Physicists can use observations of the wobbles to determine the muons' g-factor, which is the ratio between their magnetic moment and spin. The results from the Muon g-2 experiment show the g-factor is bigger than the Standard Model says it should be.

Some variations in the g-factor are expected, yet the deviation is more than the Standard Model predicts, which suggests something else unknown and possibly fundamental is in play.

Though the difference is tiny, it has significant consequences, David Kawall, a physics professor at the University of Massachusetts Amherst, who was involved in the experiment, explained to The Register.

“The precession rate can be predicted very accurately, knowing the electric charge and mass of the muon, and the strength of the storage magnetic field,” he said. “The interesting part is that the precession rate also depends on the interactions of the muon with the other particles of the Standard Model.

“The muon is never really alone in the vacuum, it interacts with a sea of virtual particles that appear and disappear out of existence. These interactions effectively change the strength of the muon’s internal magnet. Theorists can predict the influence of the known particles on muon’s magnetic properties. By carefully comparing the observed magnetic properties of the muon with the predicted properties, we can test whether the theory is complete - or whether something has been left out.”

So what's the big deal?

Since the strength of the muon’s magnetic field is larger than predicted, it suggests that it could be interacting with particles or a type of force physicists don’t yet know about.

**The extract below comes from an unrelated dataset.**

Properties predicted by machine learning for possibly hypothetical materials.

Formula & Space group & Case & Theory & Result \\
\hline
amorphous Si57Sr43 oxide & - & - & an ML model of a learned potential & volumetric mass density 3.4 g/cm^3 \\
CrPt3Cu2 & Cmmm & (001) surface & ML-r2SCAN meta-GGA & γ$_{surf}$ 1.9 J m-2 \\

At the moment, however, they’re reluctant to confirm this. “It’s an exciting prospect, but too early to say so definitively,” Prof Kawall told us.

It should be said that we know the Standard Model is incomplete. For instance we’re convinced of the existence of dark matter, but it doesn’t fit in the Standard Model. So we need a more complete theory

“It should be said that we know the Standard Model is incomplete. For instance we’re convinced of the existence of dark matter, but it doesn’t fit in the Standard Model. So we need a more complete theory, and such theories naturally tend to include new particles that could be causing the difference observed in the Fermilab result between prediction and experiment.”

For what it's worth, the experiment's team of 200 physicists at 35 academic institutions across seven countries has only analyzed six per cent of the results from the experiment. Specifically, they've analyzed the motion of about eight billion muons.

And the test is still running. It involves forming an energetic beam of muons by smashing protons together in an accelerator.

The beam of muons are then funneled into a storage ring made of a superconducting magnet measuring 50 feet across. The particles circulate and decay into combinations of particles, including positrons.

These positrons carry information about the muons, and by measuring the rate these positrons are produced as well as their energies, the researchers can measure how much the muons were wobbling. That value gives the team a vital piece of the puzzle to calculate the muons' g-factor.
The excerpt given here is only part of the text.